The Furies are not happy.  The trial system has overturned their authority and Athena has flaunted her power as a new god after the downfall of the Titans.  However, Athena makes the Furies an offer.  They can be a force for good in Athens, and Athena will gift them “a royal share of our land – justly entitled, glorified forever.”  The Furies are tempted: “your magic is working… I can feel the hate, the fury slip away.”  Soon, the Furies (or the Eumenides, ‘the Kindly Ones’) are singing a chorus with Athena and they are entrusted to ensure that the concept of justice is passed down from age to age.

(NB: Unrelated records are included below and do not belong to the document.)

Relaxed structures: I41/amd TbPO4(110) on Pm-3m BaSnO3(100)

3 cells of TbPO4(110) on 5 of BaSnO3(100), with [001] along [011]; the film is strained by −0.1% and −3.5% in the plane and +2.1% along its normal. The learned potential PET-MAD placed the film on the substrate, for up to three pairs of terminations. DFT then relaxed up to 6 Å on each side of the interface, with the rest of the substrate held and the rest of the film rigid, and the same atoms of each slab alone.

The interface (25 Ba, 171 O, 24 P, 25 Sn and 24 Tb atoms), relaxed in r2SCAN+rVV10:
269
Lattice="4.1233 4.1233 0 -12.3698 8.2465 0 0 0 53.76" pbc="T T F"
O -2.065 2.06 7.02
O 2.059 2.06 7.02
O -6.188 6.183 7.02
O -2.065 6.183 7.02
O -6.188 10.307 7.02
Ba -4.122 4.122 7.144
Ba 0.001 4.122 7.144
Ba -12.368 8.245 7.144
Ba -8.245 8.245 7.144
Ba -4.122 8.245 7.144
Sn -2.063 2.059 9.059
O 0 2.06 9.08
Sn 2.061 2.059 9.059
O -2.061 4.122 9.08
O 2.062 4.122 9.08
O -8.246 6.183 9.08
Sn -6.186 6.183 9.059
O -4.123 6.183 9.08
Sn -2.063 6.183 9.059
O 0 6.183 9.08
O -10.308 8.245 9.08
O -6.184 8.245 9.08
O -2.061 8.245 9.08
O -8.247 10.306 9.08
Sn -6.186 10.306 9.059
O -2.063 2.062 11.129
O 2.061 2.062 11.129
O -6.186 6.185 11.129
O -2.063 6.185 11.129
O -6.186 10.309 11.129
Ba -4.126 4.12 11.158
Ba -0.003 4.12 11.158
Ba 4.121 4.12 11.158
Ba -8.249 8.244 11.158
Ba -4.126 8.244 11.158
Sn -2.062 2.062 13.193
O 0 2.062 13.193
Sn 2.062 2.062 13.193
O -6.185 4.123 13.193
O -2.062 4.123 13.193
O 2.062 4.123 13.193
O -8.247 6.185 13.193
Sn -6.185 6.185 13.193
O -4.123 6.185 13.193
Sn -2.062 6.185 13.193
O 0 6.185 13.193
O -10.308 8.246 13.193
O -6.185 8.246 13.193
O -8.246 10.308 13.193
Sn -6.185 10.308 13.193
Ba 0 0 15.254
O -2.062 2.062 15.254
O 2.062 2.062 15.254
Ba -4.123 4.123 15.254
Ba 0 4.123 15.254
O -6.185 6.185 15.254
O -2.062 6.185 15.254
Ba -8.246 8.246 15.254
Ba -4.123 8.246 15.254
O -6.185 10.308 15.254
Sn -2.062 2.062 17.316
O 0 2.062 17.316
Sn 2.062 2.062 17.316
O -6.185 4.123 17.316
O -2.062 4.123 17.316
O 2.062 4.123 17.316
O -8.247 6.185 17.316
Sn -6.185 6.185 17.316
O -4.123 6.185 17.316
Sn -2.062 6.185 17.316
O 0 6.185 17.316
O -10.308 8.246 17.316
O -6.185 8.246 17.316
O -8.246 10.308 17.316
Sn -6.185 10.308 17.316
Ba 0 0 19.378
O -2.062 2.062 19.378
O 2.062 2.062 19.378
Ba -4.123 4.123 19.378
Ba 0 4.123 19.378
O -6.185 6.185 19.378
O -2.062 6.185 19.378
Ba -8.246 8.246 19.378
Ba -4.123 8.246 19.378
O -6.185 10.308 19.378
Sn -2.057 2.059 21.447
O -0.002 2.06 21.425
O -6.154 4.115 21.417
O -2.05 4.116 21.424
O -8.244 6.163 21.408
Sn -6.18 6.184 21.421
O -4.123 6.215 21.393
Sn -2.058 6.177 21.427
O -10.319 8.251 21.4
O -6.215 8.267 21.441
Sn -6.185 10.325 21.431
Sn 2.052 2.055 21.455
O 2.069 4.114 21.468
O 0 6.188 21.464
O -8.243 10.299 21.472
Ba -4.116 8.251 23.393
O -2.069 2.028 23.517
Ba -4.095 4.12 23.503
Ba 4.08 4.111 23.526
O -2.202 6.088 23.486
O -6.171 6.193 23.456
Ba -8.242 8.254 23.481
O -10.316 10.255 23.539
O -6.049 10.492 23.517
Ba 0.019 4.125 23.554
O -6.09 8.23 25.12
O -2.14 8.273 25.104
O 0.012 2.026 25.238
O -8.317 10.272 25.303
O 0.068 6.21 25.373
Sn -6.191 6.186 25.506
Sn -1.976 6.291 25.498
Sn -6.27 10.199 25.515
Sn -2.016 2.162 25.583
Sn -10.346 10.201 25.641
O -2.026 4.251 25.668
O 2.063 4.124 26.081
O -8.113 6.399 26.102
O -10.3 8.068 26.099
O -4.276 6.015 26.156
O -2.312 7.101 27.413
O -5.992 9.477 27.458
O -1.386 2.126 27.635
O 1.248 2.143 27.68
O -4.004 3.332 27.928
O -8.477 9.374 27.878
Tb -9.056 7.226 28.227
Tb 1.987 4.205 28.426
Tb -3.559 5.497 28.394
P -0.08 2.156 28.453
P -1.268 7.454 28.508
P -7.113 9.282 28.514
O -5.639 4.758 29.071
O -7.004 7.861 29.121
O -0.032 3.467 29.247
O -0.167 0.886 29.304
O -1.584 6.355 29.523
O -6.808 10.428 29.471
O -8.281 5.527 29.926
O -4.321 7.095 29.919
O 2.725 2.799 30.101
O 1.219 5.694 30.075
O -9.75 8.492 30.119
O -2.808 4.136 30.169
Tb -6.308 6.307 30.837
P -4.233 8.377 30.788
P -2.837 2.825 30.959
Tb -0.774 4.882 30.996
P -9.701 9.769 30.954
Tb -7.632 11.836 30.998
O -5.5 8.324 31.669
O -2.959 8.399 31.662
O 1.389 1.487 31.805
O -1.539 2.849 31.783
O -8.446 9.82 31.834
O -4.074 2.756 31.862
O -4.785 5.558 32.539
O -7.758 7.034 32.547
O 0.71 4.174 32.569
O 3.245 4.292 32.576
O -2.238 5.656 32.592
O -10.299 6.937 32.586
Tb -0.089 2.174 33.425
P 1.975 4.235 33.426
P -3.523 5.609 33.426
P -9.021 6.984 33.426
Tb -1.464 7.672 33.425
Tb -6.961 9.046 33.425
O 1.926 2.965 34.282
O -3.572 4.34 34.282
O 2.022 5.504 34.282
O -3.475 6.879 34.282
O -8.973 8.253 34.282
O -4.946 9.837 34.282
O 0.648 0.696 35.052
O -0.823 3.654 35.053
O -6.32 5.028 35.053
O -0.727 6.194 35.052
O -6.224 7.568 35.052
O -7.695 10.526 35.053
Tb -2.836 2.862 35.909
P -0.776 4.924 35.909
P -6.274 6.299 35.909
Tb -4.21 8.359 35.909
Tb -9.708 9.734 35.909
P -7.648 11.796 35.909
O 3.448 3.509 36.761
O -2.05 4.883 36.761
O 0.495 4.966 36.765
O -7.548 6.257 36.761
O -5.003 6.34 36.765
O -10.501 7.715 36.765
O -1.36 2.132 37.539
O 1.186 2.215 37.54
O -4.312 3.59 37.54
O -2.734 7.63 37.539
O -8.232 9.004 37.539
O -5.686 9.087 37.54
P -0.087 2.173 38.393
Tb 1.972 4.236 38.393
Tb -3.525 5.61 38.393
Tb -9.023 6.985 38.393
P -1.461 7.671 38.393
P -6.959 9.045 38.393
O -0.136 0.904 39.25
O -1.51 6.401 39.25
O -7.008 7.776 39.25
O -0.039 3.443 39.25
O -5.537 4.817 39.25
O -6.912 10.315 39.25
O 2.709 2.758 40.02
O -2.788 4.132 40.02
O 1.239 5.716 40.021
O -4.259 7.09 40.021
O -9.756 8.464 40.021
O -4.163 9.63 40.02
P -2.838 2.863 40.876
Tb -0.774 4.923 40.876
Tb -6.272 6.298 40.876
P -4.212 8.36 40.876
P -9.71 9.735 40.876
Tb -7.647 11.795 40.876
O 1.392 1.425 41.739
O -4.106 2.8 41.739
O -1.572 2.925 41.742
O -5.48 8.297 41.739
O -2.946 8.423 41.742
O -8.444 9.797 41.742
O 0.702 4.166 42.483
O 3.244 4.307 42.48
O -4.795 5.54 42.483
O -2.254 5.682 42.48
O -10.293 6.914 42.483
O -7.752 7.056 42.48
P 1.974 4.236 43.331
P -3.523 5.61 43.331
P -9.021 6.985 43.331
Tb -0.089 2.175 43.375
Tb -1.464 7.672 43.375
Tb -6.962 9.047 43.375
O 1.946 2.957 44.179
O -3.552 4.331 44.179
O 2.002 5.513 44.181
O -3.495 6.888 44.181
O -8.993 8.262 44.181
O -4.926 9.829 44.179
O 0.555 0.713 45.051
O -0.73 3.634 45.053
O -6.227 5.008 45.053
O -0.82 6.211 45.051
O -6.318 7.585 45.051
O -7.602 10.506 45.053
Tb -2.837 2.862 45.725
Tb -4.212 8.36 45.725
Tb -9.709 9.735 45.725
P -0.776 4.924 45.955
P -6.273 6.298 45.955
P -7.648 11.796 45.955
O -2.05 4.695 46.762
O 0.498 5.154 46.763
O -7.548 6.07 46.762
O -5 6.528 46.763
O -10.497 7.903 46.763
O -8.922 11.568 46.762

The strained slab of I41/amd TbPO4(110) alone (96 O, 24 P and 24 Tb atoms), relaxed in r2SCAN+rVV10:
144
Lattice="4.1233 4.1233 0 -12.3698 8.2465 0 0 0 33.6" pbc="T T F"
O -1.355 1.955 7.171
O 1.19 2.386 7.174
O -4.308 3.761 7.174
O -2.73 7.453 7.171
O -8.228 8.827 7.171
O -5.682 9.259 7.174
P -0.083 2.171 7.984
P -1.458 7.669 7.984
P -6.956 9.043 7.984
Tb 1.978 4.233 8.182
Tb -3.52 5.608 8.182
Tb -9.018 6.982 8.182
O -0.043 0.884 8.886
O -0.127 3.461 8.883
O -5.625 4.835 8.883
O -1.417 6.381 8.886
O -6.915 7.756 8.886
O -6.999 10.333 8.883
O 2.693 2.763 9.752
O -2.805 4.137 9.752
O 1.261 5.705 9.751
O -4.237 7.08 9.751
O -9.734 8.454 9.751
O -4.179 9.635 9.752
P -2.834 2.859 10.604
Tb -0.771 4.92 10.568
Tb -6.269 6.295 10.568
P -4.208 8.357 10.604
P -9.706 9.731 10.604
Tb -7.643 11.792 10.568
O 1.395 1.421 11.458
O -4.103 2.796 11.458
O -1.564 2.921 11.457
O -5.477 8.293 11.458
O -2.938 8.419 11.457
O -8.436 9.793 11.457
O 0.711 4.178 12.211
O 3.247 4.287 12.211
O -4.787 5.553 12.211
O -2.251 5.661 12.211
O -10.285 6.927 12.211
O -7.749 7.036 12.211
Tb -0.086 2.172 13.075
P 1.978 4.232 13.075
P -3.519 5.607 13.075
P -9.017 6.981 13.075
Tb -1.46 7.67 13.075
Tb -6.958 9.044 13.075
O 1.929 2.963 13.932
O -3.568 4.337 13.932
O 2.026 5.502 13.932
O -3.472 6.876 13.932
O -8.969 8.251 13.932
O -4.943 9.835 13.932
O 0.651 0.694 14.702
O -0.819 3.651 14.703
O -6.316 5.026 14.703
O -0.723 6.191 14.702
O -6.221 7.566 14.702
O -7.691 10.524 14.703
Tb -2.832 2.859 15.559
P -0.773 4.922 15.559
P -6.27 6.296 15.559
Tb -4.207 8.357 15.559
Tb -9.705 9.731 15.559
P -7.645 11.794 15.559
O 3.452 3.506 16.41
O -2.046 4.88 16.41
O 0.498 4.963 16.414
O -7.544 6.255 16.41
O -4.999 6.338 16.414
O -10.497 7.712 16.414
O -1.356 2.129 17.189
O 1.189 2.213 17.19
O -4.308 3.587 17.19
O -2.73 7.627 17.189
O -8.228 9.002 17.189
O -5.683 9.085 17.19
P -0.083 2.171 18.043
Tb 1.976 4.234 18.043
Tb -3.522 5.608 18.043
Tb -9.019 6.982 18.043
P -1.458 7.668 18.043
P -6.955 9.043 18.043
O -0.132 0.901 18.9
O -0.036 3.44 18.9
O -5.533 4.815 18.9
O -1.507 6.399 18.9
O -7.004 7.773 18.9
O -6.908 10.312 18.9
O 2.713 2.755 19.669
O -2.785 4.13 19.669
O 1.243 5.713 19.67
O -4.255 7.088 19.67
O -9.753 8.462 19.67
O -4.159 9.628 19.669
P -2.834 2.86 20.526
Tb -0.771 4.921 20.526
Tb -6.268 6.295 20.526
P -4.209 8.358 20.526
P -9.706 9.732 20.526
Tb -7.643 11.793 20.526
O 1.396 1.423 21.389
O -4.102 2.797 21.389
O -1.568 2.923 21.392
O -5.476 8.295 21.389
O -2.942 8.421 21.392
O -8.44 9.795 21.392
O 0.706 4.163 22.132
O 3.247 4.305 22.13
O -4.792 5.537 22.132
O -2.25 5.679 22.13
O -10.289 6.912 22.132
O -7.748 7.054 22.13
Tb -0.086 2.172 23.025
P 1.978 4.233 22.98
P -3.52 5.608 22.98
P -9.017 6.982 22.98
Tb -1.46 7.67 23.025
Tb -6.958 9.044 23.025
O 1.949 2.954 23.829
O -3.548 4.329 23.829
O 2.006 5.511 23.831
O -3.492 6.885 23.831
O -8.989 8.259 23.831
O -4.923 9.826 23.829
O 0.558 0.711 24.701
O -0.726 3.631 24.703
O -6.224 5.006 24.703
O -0.816 6.209 24.701
O -6.314 7.583 24.701
O -7.598 10.504 24.703
Tb -2.833 2.86 25.375
Tb -4.208 8.358 25.375
Tb -9.706 9.732 25.375
P -0.772 4.921 25.605
P -6.27 6.296 25.605
P -7.644 11.793 25.605
O -2.046 4.693 26.412
O 0.502 5.151 26.413
O -7.544 6.067 26.412
O -4.996 6.526 26.413
O -10.494 7.9 26.413
O -8.918 11.565 26.412

The interface (25 Ba, 171 O, 24 P, 25 Sn and 24 Tb atoms), relaxed in r2SCAN+rVV10:
269
Lattice="4.1233 4.1233 0 -12.3698 8.2465 0 0 0 53.76" pbc="T T F"
Sn -2.063 2.06 6.793
O -0.001 2.059 6.775
Sn 2.06 2.06 6.793
O -6.182 4.121 6.775
O -2.059 4.122 6.775
O 2.064 4.122 6.775
O -8.248 6.182 6.775
Sn -6.187 6.184 6.793
O -4.124 6.182 6.775
Sn -2.063 6.184 6.793
O -0.001 6.182 6.775
O -10.306 8.245 6.775
O -6.182 8.245 6.775
O -8.248 10.306 6.775
Sn -6.187 10.307 6.793
O -2.062 2.061 8.82
O 2.062 2.061 8.82
Ba -4.125 4.12 8.766
Ba -0.002 4.12 8.766
Ba 4.122 4.12 8.766
O -6.185 6.184 8.82
O -2.062 6.184 8.82
Ba -8.248 8.243 8.766
Ba -4.125 8.243 8.766
O -6.185 10.307 8.82
Sn -2.061 2.06 10.882
O 0.001 2.061 10.876
O -6.183 4.122 10.877
O -2.059 4.122 10.877
O 2.064 4.122 10.877
O -8.246 6.184 10.876
Sn -6.184 6.183 10.882
O -4.123 6.185 10.876
Sn -2.061 6.183 10.882
O 0.001 6.184 10.876
O -10.306 8.245 10.877
O -6.183 8.245 10.877
Sn -10.307 10.306 10.882
O -8.246 10.308 10.876
Sn -6.184 10.306 10.882
Ba 0 0 12.936
O -2.062 2.062 12.936
O 2.062 2.062 12.936
Ba -4.123 4.123 12.936
Ba 0 4.123 12.936
O -6.185 6.185 12.936
O -2.062 6.185 12.936
Ba -8.246 8.246 12.936
Ba -4.123 8.246 12.936
O -6.185 10.308 12.936
Sn -2.062 2.062 14.998
O 0 2.062 14.998
Sn 2.062 2.062 14.998
O -6.185 4.123 14.998
O -2.062 4.123 14.998
O 2.062 4.123 14.998
O -8.247 6.185 14.998
Sn -6.185 6.185 14.998
O -4.123 6.185 14.998
Sn -2.062 6.185 14.998
O 0 6.185 14.998
O -10.308 8.246 14.998
O -6.185 8.246 14.998
O -8.246 10.308 14.998
Sn -6.185 10.308 14.998
Ba 0 0 17.059
O -2.062 2.062 17.059
O 2.062 2.062 17.059
Ba -4.123 4.123 17.059
Ba 0 4.123 17.059
O -6.185 6.185 17.059
O -2.062 6.185 17.059
Ba -8.246 8.246 17.059
Ba -4.123 8.246 17.059
O -6.185 10.308 17.059
Sn -2.062 2.062 19.121
O 0 2.062 19.121
Sn 2.062 2.062 19.121
O -6.185 4.123 19.121
O -2.062 4.123 19.121
O 2.062 4.123 19.121
O -8.247 6.185 19.121
Sn -6.185 6.185 19.121
O -4.123 6.185 19.121
Sn -2.062 6.185 19.121
O 0 6.185 19.121
O -10.308 8.246 19.121
O -6.185 8.246 19.121
O -8.246 10.308 19.121
Sn -6.185 10.308 19.121
O 2.051 2.092 21.145
O -6.172 10.277 21.146
O -2.143 2.12 21.215
Ba -4.123 4.124 21.186
Ba 0.001 4.106 21.184
Ba 4.112 4.121 21.153
O -6.104 6.127 21.217
O -2.061 6.185 21.2
Ba -8.232 8.249 21.154
Ba -4.124 8.264 21.184
O -10.307 8.247 23.065
Sn 2.041 2.044 23.193
O -0.032 2.054 23.156
O 2.032 4.106 23.173
O -8.212 6.193 23.159
O -6.154 8.264 23.178
O -8.245 10.309 23.17
Sn -6.161 10.327 23.197
Sn -2.079 2.035 23.309
Sn -6.166 6.21 23.313
Sn -2.06 6.184 23.252
O -2.054 4.155 23.398
O -4.073 6.173 23.386
O -0.049 6.195 23.385
O -2.066 8.214 23.399
Ba -8.256 8.338 25.127
Ba -8.235 12.286 25.12
O -10.341 10.2 25.185
O -6.148 10.423 25.19
O -1.997 1.911 25.318
Ba 0.038 3.963 25.296
O -6.244 6.336 25.324
Ba -4.162 8.395 25.289
Ba -4.118 4.121 25.361
O -2.058 6.181 26.101
O 0.222 2.575 27.724
O -4.277 9.718 27.73
O 2.768 3.036 27.757
O -2.823 4.05 27.828
O -5.353 4.158 27.836
O -6.819 9.264 27.755
Tb -2.039 6.171 28.282
P 1.494 2.763 28.562
P -5.551 9.539 28.567
P -4.086 4.096 28.684
Tb -0.655 0.773 28.822
Tb -7.521 7.402 28.812
O -9.686 6.733 29.41
O -10.862 9.695 29.412
O 1.408 4.02 29.477
O -3.966 5.403 29.509
O -0.086 6.904 29.495
O -5.468 8.283 29.484
O -1.41 2.135 30.337
O -1.307 4.672 30.261
O -6.77 6.05 30.34
O -2.751 7.638 30.259
O -8.25 8.988 30.297
O -8.174 11.561 30.3
Tb 0.658 5.491 31.135
Tb -4.714 6.815 31.14
P -8.211 10.273 31.147
P -1.367 3.447 31.157
P -6.813 4.738 31.159
Tb -10.273 8.213 31.154
O -2.643 3.374 32.005
O -0.099 3.473 32.028
O -5.538 4.807 32.006
O -3.957 8.832 32.03
O -9.482 10.217 32.001
O -6.94 10.33 31.999
O 0.621 0.706 32.781
O 2.206 4.722 32.778
O -3.295 6.1 32.792
O -0.758 6.203 32.792
O -8.797 7.474 32.78
O -6.258 7.581 32.78
P -0.652 0.653 33.646
Tb 1.407 2.716 33.646
Tb -4.091 4.091 33.646
P -2.027 6.151 33.646
P -7.524 7.526 33.646
Tb -5.465 9.589 33.646
O -0.605 1.923 34.503
O 3.422 3.507 34.503
O -2.075 4.882 34.503
O -7.573 6.256 34.503
O -1.979 7.421 34.503
O -7.477 8.795 34.503
O -3.353 2.613 35.273
O 0.674 4.196 35.274
O -4.824 5.571 35.274
O -10.321 6.945 35.274
O -4.728 8.111 35.273
O -10.226 9.485 35.273
Tb -1.34 3.404 36.129
Tb -6.837 4.778 36.129
P 0.72 5.466 36.129
P -4.777 6.841 36.129
P -10.275 8.215 36.129
Tb -8.212 10.276 36.129
O -0.553 5.425 36.981
O 1.991 5.508 36.985
O -6.051 6.8 36.981
O -3.507 6.883 36.985
O -11.549 8.174 36.981
O -9.004 8.257 36.985
O 0.137 2.674 37.76
O 2.682 2.757 37.76
O -5.361 4.048 37.76
O -2.816 4.132 37.76
O -6.735 9.546 37.76
O -4.19 9.63 37.76
Tb -0.654 0.655 38.613
P 1.409 2.715 38.614
P -4.088 4.09 38.614
Tb -2.029 6.153 38.613
Tb -7.527 7.527 38.613
P -5.463 9.587 38.614
O 1.361 1.446 39.47
O -4.137 2.82 39.47
O 1.457 3.985 39.471
O -4.041 5.359 39.471
O -9.538 6.734 39.471
O -5.512 8.318 39.47
O -1.388 2.134 40.241
O -1.292 4.674 40.24
O -6.79 6.049 40.24
O -2.762 7.632 40.241
O -8.26 9.007 40.241
O -8.164 11.546 40.24
P -1.341 3.405 41.097
P -6.839 4.779 41.097
Tb 0.722 5.465 41.097
Tb -4.776 6.84 41.097
Tb -10.273 8.214 41.097
P -8.214 10.277 41.097
O -2.609 3.342 41.96
O -0.075 3.467 41.962
O -5.573 4.842 41.962
O -3.983 8.839 41.96
O -9.481 10.214 41.96
O -6.947 10.34 41.962
O 0.617 0.726 42.701
O 2.199 4.708 42.703
O -3.299 6.082 42.703
O -0.757 6.224 42.701
O -8.796 7.457 42.703
O -6.255 7.598 42.701
P -0.653 0.655 43.551
Tb 1.407 2.717 43.596
Tb -4.091 4.091 43.596
P -2.027 6.152 43.551
P -7.525 7.527 43.551
Tb -5.465 9.589 43.596
O -0.624 1.932 44.402
O 3.442 3.499 44.4
O -2.056 4.873 44.4
O -7.553 6.248 44.4
O -1.999 7.43 44.402
O -7.497 8.804 44.402
O -3.447 2.63 45.271
O 0.767 4.176 45.274
O -4.731 5.55 45.274
O -10.229 6.925 45.274
O -4.821 8.128 45.271
O -10.319 9.502 45.271
Tb -1.341 3.405 45.945
Tb -6.838 4.779 45.945
Tb -8.213 10.277 45.945
P 0.721 5.466 46.176
P -4.777 6.84 46.176
P -10.275 8.215 46.176
O -2.129 1.573 46.983
O -0.554 5.238 46.983
O -6.051 6.612 46.983
O -3.503 7.07 46.983
O -11.549 7.986 46.983
O -9.001 8.445 46.983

We are left in the Oresteia with a profound piece of literature on justice.  Aeschylus shows us how the justice that we see in many mythical stories clashes with the contemporary concept of judgement.  In Anthony Everitt’s book on the history of Athens, we saw how changes to systems were introduced and jurors could be anyone in society (with the exception of women and slaves).  I would imagine that watching the Oresteia gave its audience a sense of pride, and a sense that the institution that they were taking part in when being on the jury was created by Athena as a way of fighting for truth.  As Athena says when Orestes flees to Athens: “Two sides are here, and only half is heard.”  In this telling of the story in the Oresteia, Athena’s great legacy is giving a voice to the other side.